Deliberate deprivation of assets
There is a rule preventing people from simply giving away their wealth to secure funding from the local authority.
Deliberately reducing the amount of assets, to include money, property and income, so that an individual does not have to contribute towards their care, is referred to as deliberate deprivation of assets and is unlawful.
Where assets were given away with the intention of avoiding paying for care, the local authority can take action to recover them. This could happen even if the assets were transferred years before someone goes into care, as there is no time limit for deliberate deprivation of assets.
Safeguarding assets from care home fees
It is possible to protect your assets from being used to pay your spouse or partner’s care home fees however.
You can use your Will to plan for the future. By leaving your spouse or partner a life interest in your assets, to include in your property and income, you can ensure that they are provided for during their lifetime. By putting the assets in trust, the local authority will not be able to include them in their financial assessment and your spouse or partner will have the benefit of them for as long as they need.

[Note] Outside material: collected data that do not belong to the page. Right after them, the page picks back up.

DFT results

Compound, Space group, System, Functional, Calculated Eg^dir [eV], lab value
NaLaZr₂O₆, Imm2, +2.4% (001) biaxial strain, HSE06@PBE, 5.740, -
Pb₂SO₅, C2/m, +2% (001) biaxial strain, HSE06@PBE, 4.426, -
BaSrTi2O6, P4mm, -, GW (G0W0@PBE), 3.743, "BaSrTi2O6 (alloy, Pm-3m): smallest direct gap 3.96 eV (film, optical transmittance)"
CaCo2O4, Cmcm, -, r2SCAN meta-GGA, 0.894, -
SiSSe, P3m1, shear strain of +0.75% between the [1-100] and [0001] directions, r²SCAN0, 3.141, -
Ba₂SnTiO₆, P4mm, -, DFT (PBE), 2.712, -
tin disulfide, -, "isolated sheet, +1.5% equibiaxial in-plane strain", PBE0@PBE, 3.467, -
Sn₃GeO₈, Immm, +0.5% (100) biaxial strain, DFT (PBEsol), 0.848, -
Pb₃Si₃N₈, R3, -, HSE06@PBE, 1.361, -
BaSrZr2O6, Fm-3m, at 8 GPa, HSE06@PBE, 5.242, -
tungsten ditelluride, -, isolated sheet, r2SCAN meta-GGA, 1.130, -
rock salt sodium chloride, -, -, GW (G0W0@PBE), 8.163, band gap 8.97 eV
boron nitride, Fmm2, -, HSE03, 5.643, "BN (hexagonal (h-BN), P63/mmc): smallest direct gap 6.45 eV (film, doped, 300 K, photocurrent excitation spectroscopy)"
Li₄Y₃GaSe₈, R3m, -, DFT (PBE), 0.708, -
silicon carbide, Amm2, -, GW (G0W0@PBE), 0.955, "SiC (cubic, F-43m): smallest direct gap 6.0 eV (300 K)"
LaYO3, P3m1, at 7.5 GPa, HSE06 hybrid DFT, 5.908, -
Li₂BaMgP₂O₈, P-3, -, HSE06@PBE, 7.583, -
SiO2, P6422, "+4.5% biaxial strain in the (0001) plane, other dimensions held", PBE0@PBE, 7.901, "unstrained SiO2 (P42/mnm): optical gap 8.75 eV (single crystal, 290 K, optical absorption threshold)"
HfSi₂O₆, C222, -, HSE06@PBE, 7.018, -
LiH2OI, Cmcm, -, PBE+D3, 3.835, -
InScBN₃, Cm, -, DFT (PBEsol), 1.805, -
GeSi₂, P-3m1, -1.2% (0001) biaxial strain, HSE06 hybrid DFT, 1.898, -
MgI2, R-3m, -1.5% biaxial strain in the (0001) plane, HSEsol, 4.584, -
Li4AgCuP2, R3m, -, HSE06 hybrid DFT, 1.464, -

Simulation summary

PET-MAD-S 1.6 (machine-learned potential) gives ε-cobalt monosilicide (biaxially strained by -2% in the (001) plane) an energy relative to the unstrained cell of 11.03 meV/atom and a mean in-plane stress, positive in tension of -8.762 GPa.
EAM (force field) gives MoNi3 (Pmmn) (+0.75% shear strain between [010] and [001]) (remark: doubtful: it relaxed to a cell whose proportions differ from the given one's by over 8%) an energy relative to the unstrained cell of -0.087 meV/atom and a shear stress of -0.137 GPa.
PET-OMAD-S (machine-learned potential) predicts that monoclinic aluminium niobate (biaxially strained by +1.5% in the (100) plane) has an energy relative to the unstrained cell of 5.220 meV/atom and a mean in-plane stress, positive in tension of 4.615 GPa.
Tersoff (force field) predicts that Ge15Si (P3m1) (biaxially strained by -1.2% in the (0001) plane) has an energy relative to the unstrained cell of 3.970 meV/atom and a mean in-plane stress, positive in tension of -2.369 GPa.
PET-OMAD-S (machine-learned potential) predicts that Ga5P2Bi3 (Imm2) (biaxially strained by -3% in the (100) plane) has an energy relative to the unstrained cell of 14.00 meV/atom and a mean in-plane stress, positive in tension of -2.849 GPa.
PBEsol gives Al4PSb3 (Pmm2) (+2% biaxial strain in (001), no Poisson relaxation) an energy relative to the unstrained cell of 8.485 meV/atom and a mean in-plane stress, positive in tension of 2.473 GPa.
PBE predicts that Ba2PbSnO6 (P4/mmm) (biaxially strained by -3% in the (001) plane) has an energy relative to the unstrained cell of 24.27 meV/atom and a mean in-plane stress, positive in tension of -8.671 GPa.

By setting up a life interest trust in this way, once your spouse or partner leaves your shared home and it is sold, the portion of the property that was yours will pass under the terms of your Will, for example, to your children.
Alternatively, you can leave a property or share in a property directly to your children, but with occupation rights granted to your spouse or partner, meaning they can live there for as long as they wish to.
It is recommended that you speak to an expert to ensure your planning for the future is adequate to protect your loved ones.